EXERCISE INSTRUCTIONS: Count lines, not occurrences: report how many lines in the records hold the string "first", and nothing else.

AVAILABLE DATA:
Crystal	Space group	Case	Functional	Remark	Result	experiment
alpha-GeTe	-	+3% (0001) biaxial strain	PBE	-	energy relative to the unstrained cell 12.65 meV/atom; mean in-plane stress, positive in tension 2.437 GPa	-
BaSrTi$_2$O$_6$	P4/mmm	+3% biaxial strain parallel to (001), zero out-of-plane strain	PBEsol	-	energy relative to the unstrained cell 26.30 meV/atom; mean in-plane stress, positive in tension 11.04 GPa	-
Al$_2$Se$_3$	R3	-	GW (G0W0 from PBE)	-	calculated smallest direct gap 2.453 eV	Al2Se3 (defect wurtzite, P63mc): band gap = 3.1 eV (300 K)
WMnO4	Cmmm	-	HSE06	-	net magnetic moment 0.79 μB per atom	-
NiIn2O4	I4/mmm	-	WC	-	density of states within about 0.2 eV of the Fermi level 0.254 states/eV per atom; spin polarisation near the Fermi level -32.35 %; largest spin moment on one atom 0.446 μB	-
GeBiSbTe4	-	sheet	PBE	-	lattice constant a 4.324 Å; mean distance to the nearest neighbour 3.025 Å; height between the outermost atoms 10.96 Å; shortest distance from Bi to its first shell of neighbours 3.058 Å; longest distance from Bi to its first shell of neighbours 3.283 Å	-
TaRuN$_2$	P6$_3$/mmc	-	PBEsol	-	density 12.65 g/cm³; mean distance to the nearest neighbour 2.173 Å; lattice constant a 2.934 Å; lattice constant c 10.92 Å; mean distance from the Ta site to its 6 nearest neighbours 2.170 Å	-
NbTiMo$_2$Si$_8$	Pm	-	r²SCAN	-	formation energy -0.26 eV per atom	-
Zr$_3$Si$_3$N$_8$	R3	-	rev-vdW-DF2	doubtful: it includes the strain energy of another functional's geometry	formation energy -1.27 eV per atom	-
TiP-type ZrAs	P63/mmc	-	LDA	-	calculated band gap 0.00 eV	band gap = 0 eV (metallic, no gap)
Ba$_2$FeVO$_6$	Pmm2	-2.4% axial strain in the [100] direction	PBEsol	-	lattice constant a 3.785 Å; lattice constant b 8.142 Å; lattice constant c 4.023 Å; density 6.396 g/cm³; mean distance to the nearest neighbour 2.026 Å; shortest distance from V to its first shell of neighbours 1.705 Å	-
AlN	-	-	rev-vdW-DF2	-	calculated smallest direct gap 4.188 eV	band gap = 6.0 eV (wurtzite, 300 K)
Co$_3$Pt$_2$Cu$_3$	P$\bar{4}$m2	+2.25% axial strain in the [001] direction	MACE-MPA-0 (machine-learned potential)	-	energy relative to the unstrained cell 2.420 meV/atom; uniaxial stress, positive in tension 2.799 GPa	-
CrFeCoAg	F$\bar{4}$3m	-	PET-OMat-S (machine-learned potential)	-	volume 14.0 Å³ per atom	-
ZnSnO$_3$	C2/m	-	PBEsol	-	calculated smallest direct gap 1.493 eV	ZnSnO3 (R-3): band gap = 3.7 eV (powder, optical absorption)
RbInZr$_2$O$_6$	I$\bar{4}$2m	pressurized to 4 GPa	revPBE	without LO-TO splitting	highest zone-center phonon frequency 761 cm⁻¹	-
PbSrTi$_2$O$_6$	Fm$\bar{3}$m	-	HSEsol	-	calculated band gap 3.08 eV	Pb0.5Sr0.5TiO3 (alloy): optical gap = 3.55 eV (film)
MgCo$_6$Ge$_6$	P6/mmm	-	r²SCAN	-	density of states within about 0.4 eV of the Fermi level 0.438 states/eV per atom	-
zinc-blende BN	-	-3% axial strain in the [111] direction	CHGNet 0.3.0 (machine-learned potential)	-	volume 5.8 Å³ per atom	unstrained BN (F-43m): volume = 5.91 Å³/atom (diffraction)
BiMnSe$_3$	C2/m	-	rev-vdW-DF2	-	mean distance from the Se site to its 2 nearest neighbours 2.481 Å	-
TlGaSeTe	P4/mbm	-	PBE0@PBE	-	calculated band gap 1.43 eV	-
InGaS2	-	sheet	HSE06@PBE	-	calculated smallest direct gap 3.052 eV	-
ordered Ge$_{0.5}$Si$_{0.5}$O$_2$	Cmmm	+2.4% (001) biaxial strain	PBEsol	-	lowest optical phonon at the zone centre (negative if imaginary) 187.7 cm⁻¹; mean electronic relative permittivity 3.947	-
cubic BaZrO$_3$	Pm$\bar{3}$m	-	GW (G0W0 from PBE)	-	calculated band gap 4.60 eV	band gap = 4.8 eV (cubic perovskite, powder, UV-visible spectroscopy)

WRITTEN RESPONSE: 2